I’m a fan of the “mini-series”– covering a topic over a series of blog posts for a short period of time. Every Monday in the month of February I’ll blog about a topic related to #education (at least tangentially).
When people ask me about my memories of eating school lunch, I reply that I rarely remember a meal, but instead I just remember holding a tray and facing a room full of people I didn’t know, worrying I would be eating by myself. I moved across the country multiple times during my childhood, including twice in middle school. That meant that lunchtime was pretty much hellish for me for weeks on end. I love my parents dearly, but sometimes I wish they would have bought me a few really cool outfits before I started at a new school. Clothes are such a big deal to kids in middle and high school. Being revisionist, I assume that cool clothes would have bolstered my confidence and helped me blend in. But considering my shy personality, I think the coolest jeans wouldn’t have changed things. I was anxious and unsure on top of being new so I was a target. In fact, in high school I vowed never to become a mother because I didn’t want my children to go through what I did.
Bullying happens in the cafeteria. Sometimes it’s the classic definition of “bullying” — one kid or a group of kids ganging up on another child. Most adults recognize this immediately and take the appropriate action. But what about exclusion and ignoring a classmate? At least in my experience, that hurt just as badly as outright verbal attacks. But teachers and adults don’t always know what to do when something is not super overt. Do you force other students to accept a classmate or does that make things worse for a student?

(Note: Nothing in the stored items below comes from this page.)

First-principles data

* a-HfO₂ (6.7 OH/nm²), reaction [C6H6N]* + HfI4 → I* + [C6H6N]HfI3 at a full inhibitor layer of aniline (bound by aniline + OH* → C6H6N* + H2O; 4.2 per nm²), less one molecule per cell,, supercell area of 1.19 nm²: optB88-vdW//r²SCAN+rVV10 (remark: not checked against measurements; from a constrained structure, not a true saddle; one patch of a glass that a learned potential made; the constraint may raise the top) apparent activation energy relative to the separated reactants 0.05 eV, activation energy from the adsorbed state 0.93 eV
* a-SiO₂ (4.1 OH/nm²), reaction O-[C5H13O2Si]* + MoOCl4 → O-MoOCl3* + [C5H13O2Si]Cl at a full inhibitor layer of trimethoxy(propyl)silane (bound by Si(nPr)(OMe)3 + H* → SiC5H13O2* + CH4O; 2.8 per nm²), supercell area of 1.45 nm²: rev-vdW-DF2//r²SCAN+rVV10 (remark: not checked against measurements; one patch of a glass that a learned potential made; the slab has a lower form) apparent activation energy relative to the separated reactants 1.57 eV, activation energy from the adsorbed state 2.05 eV, ΔE, separated reactants → adsorbed products 0.26 eV, ΔEr for non-interacting reactants going to non-interacting products 0.89 eV
* SiBCN glass (H atomic fraction 8%, model stoichiometry Si₂₈B₂₄N₅₄C₈H₁₀), reaction B-C + HF → B-F + H-C of one molecule with one B-C bond, one site chosen for a low TS energy: bond length 1.55 Å, B under attack bound to 2 N and 1 C, departing C bound to 3 B and 1 Si at 93°, 99° and 105° from the bond: r²SCAN on r²SCAN+rVV10 geometries (remark: barely checked against measurements; the glass is a bond-switching model; this glass's gap and easiest reactions may be those of defects; probably about 0.2 eV too low, to judge by coupled cluster on molecules) E(TS) − E(free molecule) − E(empty glass) 1.19 eV, activation barrier ΔE‡ referenced to the molecule's most stable precursor state at the bond 1.89 eV
* bare molybdenum(110), reaction MoCl5 → MoCl5* (between the inhibitors) at a full inhibitor layer of 1-octanethiol (bound by OctSH → C8H17S* + ½ H2; 5.9 per nm²), less one molecule per cell,, supercell area of 1.54 nm²: optB88-vdW//r²SCAN+rVV10 (remark: not checked against measurements; the inhibitors move aside, over an unknown barrier; the reference layer relaxed to a lower form; the top may be a constrained point on the way into the layer) apparent activation energy relative to the separated reactants -0.32 eV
We ran r2SCAN+SOC on ZnHgCd4S6 (P3m1) and found that its volume is 24.5 Å³/atom.
We ran SevenNet-0 (machine-learned potential) on stannite HgCu2GeTe4 (remark: without LO-TO splitting) and found that its top optical phonon is 180 cm-1.
We ran DFT (PBEsol) on Cd3MgTe3Se (Pm) and found that its mean electron mass is 0.08 m_e.
When tellurium trioxide (R-3c) (at 4 GPa) is calculated with DFT (PBEsol), the lowest optical phonon at the zone centre (negative if imaginary) is 200.5 cm⁻¹, the mean lattice thermal conductivity at 300 K is 56.25 W/(m K), the lattice thermal conductivity across the c axis at 300 K is 47.88 W/(m K), the lattice thermal conductivity along the c axis at 300 K is 72.98 W/(m K) and the mean lattice thermal conductivity at 300 K with a single isotope of each element is 58.30 W/(m K).
When lithium tetrafluoroaluminate (Cmmm) is calculated with DFT (PBEsol), the lowest optical phonon at the zone centre (negative if imaginary) is 83.14 cm⁻¹.
When CaLi4As2 (R-3m) is calculated with DFT (PBEsol) (remark: without LO-TO splitting), the top optical phonon is 445 cm-1.
When γ-indium monoselenide (R3m) (+4.5% shear strain between [1-100] and [0001]) is calculated with LDA (VWN), the computed smallest direct gap is 0.229 eV. Measurements on unstrained InSe (rhombohedral, R3m) find a smallest direct gap of 1.35 eV.
When Al4PAs2Sb (P-4m2) is calculated with DFT-LDA, the shear modulus (Hill average) is 38.83 GPa, the Young's modulus (Hill average) is 99.05 GPa, the elastic constant C11 is 134.3 GPa, the elastic constant C12 is 31.74 GPa and the elastic constant C13 is 55.90 GPa.
We ran r2SCAN meta-GGA on CuTi3 (Pm-3n) (remark: without LO-TO splitting) and found that its top optical phonon is 305 cm-1.
When AlCuSSe (Cc) is calculated with mTASK, the computed band gap is 2.80 eV.
We ran DFT (PBEsol) on Ba2SrCaSe4 (P2/m) and found that its static permittivity is 13.2.
When K2CsAs (Fm-3m) is calculated with DFT (PBEsol), the volume is 34.1 Å³/atom.
We ran DFT (PBEsol) on Hg4SeTe3 (Pmm2) (remark: metallic, and in good metals electrons carry most of the heat; the lattice part leaves out scattering by electrons, so may be too high) and found that its lowest optical phonon at the zone centre (negative if imaginary) is 17.38 cm⁻¹, its mean lattice thermal conductivity at 300 K is 1.005 W/(m K) and its mean lattice thermal conductivity at 300 K with a single isotope of each element is 1.006 W/(m K).
When Au2RbKCs2P2 (Pm) (at 2 GPa) is calculated with SevenNet-l3i5 (machine-learned potential), the lowest optical phonon at the zone centre (negative if imaginary) is 45.82 cm⁻¹.
When NbTa2MoC4 (P4/mmm) is calculated with DFT (PBEsol), the volume is 10.8 Å³/atom.
When HfVSi (P4/nmm) is calculated with r2SCAN meta-GGA, the density is 9.001 g/cm³, the mean distance to the nearest neighbour is 2.592 Å, the lattice constant a is 3.645 Å, the lattice constant c is 7.150 Å and the mean distance from the Hf site to its 5 nearest neighbours is 2.724 Å. In experiments on it, a = 3.662, c = 7.135 Å (PbFCl type).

First-principles data

- monoclinic HfO<sub>2</sub> (space group P2<sub>1</sub>/c, #14), nearest-neighbor F<sub>O</sub>–Al<sub>Hf</sub> pair: HSE06 hybrid DFT (remark: the host may rearrange around Al_Hf–F_O(+2)) net spin moment (charge +2) 2 μB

Computed values

compound  case  theory  remark  result
one H2 molecule on free-standing monolayer h-BN with a four-atom hole (one N and its three neighbours) whose 6 rim atoms each carry one H  -  rev-vdW-DF2 on r2SCAN+rVV10 geometries  r2SCAN+rVV10 missed its lab check on the few such cases measured; partly strain, at r2SCAN+rVV10's lattice constant  potential energy at the permeation saddle point relative to infinite gas–sheet separation 0.44 eV; permeation barrier from the physisorbed state 0.51 eV
a-InGaO (In:Ga = 1:1)  O atom (bonded to 2 In and 1 Ga at 1.83 to 2.13 Å), defect-free, quenched sample 3  LAK on r2SCAN geometries  such values missed their lab check; a learned potential made the glass  ¹⁷O NMR quadrupolar coupling parameter C_Q 5.01 MHz
adsorbed NH₃ on clean AlN(101̄0)  coverage 1.08 per nm², intact  RPBE-D3//r2SCAN+rVV10  not checked against measurements  binding energy to the surface (negative if bound) -1.73 eV
surface reaction CCHCHCCCHO(ads) + O(ads) → CCHCHCCCO(ads) + OH(ads) on Rh(211)  -  optB88-vdW//rev-vdW-DF2  not checked against measurements  reaction energy with each species adsorbed separately 0.02 eV
decomposition of surface-bound WOCl to surface-bound WO and chlorine adatom on W(110)  -  harmonic transition-state theory on RPBE//rev-vdW-DF2  -  lg(k_fwd/s⁻¹) at 200 °C 4.3; lg(k_fwd/s⁻¹) at 300 °C 5.8; lg(k_fwd/s⁻¹) at 400 °C 6.8; log10 of the reverse reaction rate per site in s⁻¹ at unit coverages and 300 °C 11.7
methylated a-SiO₂ slab modeling SiOCH, bearing 2.8 Si-CH₃ groups and 1.4 OH groups per nm²  (tert-butyl)(dimethylamino)dimethylsilane adsorbed, 1.45 nm² cell  optB88-vdW//r2SCAN+rVV10  not checked against measurements; one patch of a glass that a learned potential made; the slab may have a lower form  molecular ΔE_ads (negative for binding) -1.06 eV
restructured bare (010) surface of β-Ga₂O₃ following adsorption of 15.3 molecules of HF per square nanometer  1.37 nm² cell  HSE06//r2SCAN+rVV10  a rebuilt layer, which a real surface needn't reach  vacuum level shift relative to the unmodified surface, referenced to the electrostatic potential deep in the slab -0.36 eV
baddeleyite-type HfO₂  sulfur-hydrogen pair (S_O–Hᵢ), charge +1, on the O site with 3 Hf at 2.04 to 2.14 Å, atom: Hf with 6 O at 2.04 to 2.27 Å and 1 S at 2.57 Å, 2.6 Å from the defect  r2SCAN ΔSCF  such values missed their lab check, which had only other elements; the frozen core may make Hf's shifts 10 to 20% too large  Hf 4f BE shift vs. pristine crystal 0.16 eV; initial-state term of ΔEB(Hf 4f) (defective minus perfect crystal) 0.31 eV; final-state contribution to the Hf 4f core-level shift relative to the perfect crystal -0.15 eV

First-principles data

PBEsol gives a neutral Bi vacancy in CaLa₂CBi in P4/mmm (30 atoms per supercell, pure elements as reference) a formation energy of 4.11 eV. r²SCAN+D3(BJ)-ATM gives a neutral Br vacancy in PtCs₂Cl₂Br₂ in Pmm2 (28 atoms per supercell, pure elements as reference) a formation energy of 2.85 eV. SevenNet-0 (machine-learned potential) predicts that a neutral Ga vacancy (site 6 of 6) in Ga₆PSb₅ in P3m1 (36 atoms per supercell, pure elements as reference) has a formation energy of 1.14 eV. PET-OMat-S (machine-learned potential) predicts that a neutral Cu interstitial in Na2LiIrCl6 in R3 (40-atom cell, from the pure elements) has a formation energy of 0.91 eV.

crystal	space group	method	result
Rh2CaGe2	I4/mmm, #139	r²SCAN	ΔHf -0.87 eV atom⁻¹
Cu2LaF8	C2, #5	r²SCAN	occupation n_2p per F atom 5.6; centroid of the occupied F 2p PDOS (EF = 0) -3.77 eV
GaMo2	I4/mmm, #139	r²SCAN	occupation n_4d per Mo atom 5.2; centroid of the occupied Mo 4d PDOS (EF = 0) -2.56 eV; occupation n_4s per Ga atom 1.0; centroid of the occupied Ga 4s PDOS (EF = 0) -7.44 eV; occupation n_4p per Ga atom 2.2; centroid of the occupied Ga 4p PDOS (EF = 0) -3.41 eV
Al4ZnHf	Cmmm, #65	r²SCAN	average Bader charge of Hf 0.86 e; average Bader charge of Zn -0.64 e; average Bader charge of Al -0.05 e
In3Pd2Mg4	C2/m, #12	r²SCAN	real part of the relative permittivity at 633 nm -13; imaginary part of the dielectric function at 633 nm 20
RbSrCdBr5	C2/c	r2SCAN+rVV10	absolute value of eQV_zz/h at the strontium nucleus 40.9 MHz; Sr NQR frequency ν_NQR (highest line) 6.81 MHz; Cd-site Vzz -3.59 ×10²¹ V/m²; quadrupole asymmetry parameter for cadmium 0.76
Fe4ScB	P6/mmm, #191	r²SCAN	worst-axis resistivity scaling figure of merit ρ0 × λ 23.0 ×10⁻¹⁶ Ω m²; current spin polarisation P 61 %
NpHO	R-3m, #166	r²SCAN	valence-band hole effective mass within the ab plane 7.0 m_0; mh* along c 3.5 m_0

Task: estimate the PW91 result for S₆SnTa₃ in P6₃/mcm ((0001) biaxial strain, ε = -3%).
Answer: density of states within about 0.4 eV of the Fermi level 0.283 states/eV per atom

Q: What does rev-vdW-DF2 give for Re₂S₃Te₅W₂ in Pm?
A: The density of states within about 0.4 eV of the Fermi level is 0.390 states/eV per atom.

Q: What does TPSS give for Nb2C in Pnma (+1.6% uniaxial strain along [010], other dimensions held)?
A: The density of states within about 0.4 eV of the Fermi level is 0.458 states/eV per atom.

Task: estimate the GGA-PBE result for CW₂ in Pbcn.
Answer: density of states within about 0.4 eV of the Fermi level 0.477 states/eV per atom

Q: What does r²SCAN give for δ-MoN in P6₃mc ((0001) biaxial strain, ε = +0.5%)?
A: The density of states within about 0.4 eV of the Fermi level is 0.380 states/eV per atom.

Task: estimate the revTPSS result for C₇Mo₆W in P6̄m2 (at p = 4 GPa).
Answer: density of states within about 0.4 eV of the Fermi level 0.207 states/eV per atom

Task: estimate the LDA (VWN) result for ZrVTa2Ti2C6 in P3m1.
Answer: density of states within about 0.4 eV of the Fermi level 0.316 states/eV per atom

Q: What does WC give for LaMn₃Si₂ in P6/mmm (ferromagnetic (0001) planes stacked antiferromagnetically)?
A: The density of states within about 0.4 eV of the Fermi level is 1.034 states/eV per atom and the largest spin moment on one atom is 1.749 μB.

Computed values

In$_2$SnTeO$_8$ (Cmmm, orthorhombic), (010) surface, d$_{slab}$ = 7.0 Å
functional: r²SCAN+D3(BJ)
γ$_{surf}$: 0.75 J m⁻²

RuIr (I41/amd), (110) surface, 5.4 Å film
functional: r2SCAN
γ$_{surf}$: 3.15 J m⁻²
Computed values

Within PBEsol, Si at the Σ3 (111)[1-10] symmetric tilt grain boundary (coherent twin) in fcc Rh (1.33 solute atoms per nm²) (remark: the same calculation in r2SCAN missed its lab check) is found to have a strongest-binding-site segregation energy, relative to the most stable site in bulk Rh (negative if bound) of -0.07 eV.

{"formula": "tetragonal bismuth oxyselenide", "sg": "I4/mmm, No. 139", "case": "Co_{Bi} defect, sublattice concentration 1/10", "xc": "SCAN0", "computed widest gap near the Fermi level [eV]": 1.785, "computed gap between filled and empty levels [eV]": 1.785, "net spin moment of the cell [μB]": 2, "largest spin moment on one atom [μB]": 1.986}
{"formula": "trigonal SrCoO6At", "sg": "P312, No. 149", "case": "neutral At_{i} defect, supercell of 27 atoms", "xc": "hybrid DFT (HSE06)", "remark": "doubtful", "computed widest gap near the Fermi level [eV]": 1.013}
{"formula": "monoclinic Ga4Al4N7P", "sg": "Pm, No. 6", "case": "neutral V_{Ga} defect (site 4 of 4), supercell of 32 atoms", "xc": "DFT (r2SCAN)", "remark": "doubtful: the moment doesn't fit the electron count, so bands are partly filled on this k-mesh", "computed widest gap near the Fermi level [eV]": 0.900, "computed gap between filled and empty levels [eV]": 0.000}
{"formula": "In3Ga2P5", "sg": "C2", "case": "neutral In vacancy (site 2 of 2), 30-atom cell", "xc": "DFT (r2SCAN)", "remark": "doubtful: the moment doesn't fit the electron count, so bands are partly filled on this k-mesh", "computed widest gap near the Fermi level [eV]": 0.951, "computed gap between filled and empty levels [eV]": 0.000}
{"formula": "triclinic In2Se5", "sg": "P1, No. 1", "case": "Bi_{Se} defect (site 4 of 5), sublattice concentration 1/20", "xc": "HSE06+D3(BJ)", "computed widest gap near the Fermi level [eV]": 1.230, "computed gap between filled and empty levels [eV]": 0.000}
{"formula": "orthorhombic Rb2SnAs2", "sg": "Ibam, No. 72", "case": "Ge_{As} defect, sublattice concentration 1/12", "xc": "DFT (PBEsol)", "remark": "doubtful", "computed widest gap near the Fermi level [eV]": 0.360}
{"formula": "rhombohedral stannic sulfide", "sg": "R-3m, No. 166", "case": "Pd_{Sn} defect (site 2 of 2), sublattice concentration 1/12", "xc": "HSEsol", "computed widest gap near the Fermi level [eV]": 1.770, "computed gap between filled and empty levels [eV]": 1.770, "observed": "undoped SnS2 (P-3m1): band gap = 2.17 eV"}
{"formula": "monoclinic In4Ga2P5As", "sg": "Pm, No. 6", "xc": "HSEsol", "computed widest gap near the Fermi level [eV]": 1.210, "computed gap between filled and empty levels [eV]": 1.210}
{"formula": "Rb2Te5", "sg": "C2/m", "case": "neutral Rb vacancy, 28-atom cell", "xc": "DFT (r2SCAN)", "computed widest gap near the Fermi level [eV]": 0.723, "computed gap between filled and empty levels [eV]": 0.000}
{"formula": "monoclinic La2ScAlO6", "sg": "P2_1/c, No. 14", "case": "Ca_{Sc} defect, sublattice concentration 1/4", "xc": "r²SCAN+D3(BJ)-ATM", "remark": "doubtful: the moment doesn't fit the electron count, so bands are partly filled on this k-mesh", "computed widest gap near the Fermi level [eV]": 4.809, "computed gap between filled and empty levels [eV]": 0.000}
{"formula": "monoclinic K3InP2", "sg": "C2/c, No. 15", "case": "S_{P} defect, sublattice concentration 1/8", "xc": "SOGGA", "computed widest gap near the Fermi level [eV]": 0.703, "computed gap between filled and empty levels [eV]": 0.000}
{"formula": "BiTeO4", "sg": "Cc", "case": "neutral Te-on-Bi antisite (8-fold site), 24-atom cell", "xc": "r²SCAN+D4", "computed widest gap near the Fermi level [eV]": 1.640, "computed gap between filled and empty levels [eV]": 0.000}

1. hydroxylated m-HfO₂(-111) with 2.3 terminal and 2.3 bridging OH groups per nm², reaction O-Hf(OMe)3* + H2O → O-Hf(OH)(OMe)2* + MeOH (co-reactant's ligand exchange; following O-H* + Hf(OMe)4 → O-Hf(OMe)3* + MeOH; the grafted Hf is bonded to two O of the surface), A = 1.31 nm² per surface cell: r²SCAN+rVV10 Bader charge of the reacting Hf atom at the transition state 2.68 e, Bader charge of the reacting H atom at the transition state 0.64 e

I was reminded of this when I read a blog post by Rob Rummel-Hudson, a dad. His daughter, Schuyler, has a severe speech problem, which is a result of…take a breath, it’s a long one…bilateral perisylvian polymicrogyria. I read his book, Schuyler’s Monster, with interest as I’m a speech-language pathologist. Anyway, recently Schuyler told him that she was eating lunch alone. I was devastated by that (so was he). Thankfully, he posted an update after he had lunch with her (at her enthusiastic request): Not alone, though not entirely not alone.
In his blog post he mentioned an organization called Best Buddies, which is a “global volunteer movement that creates opportunities for one-to-one friendships, integrated employment and leadership development for people with intellectual and developmental disabilities.” They focus on critical years: middle school, high school, and college. I had never heard about Best Buddies before, but I love what they do already.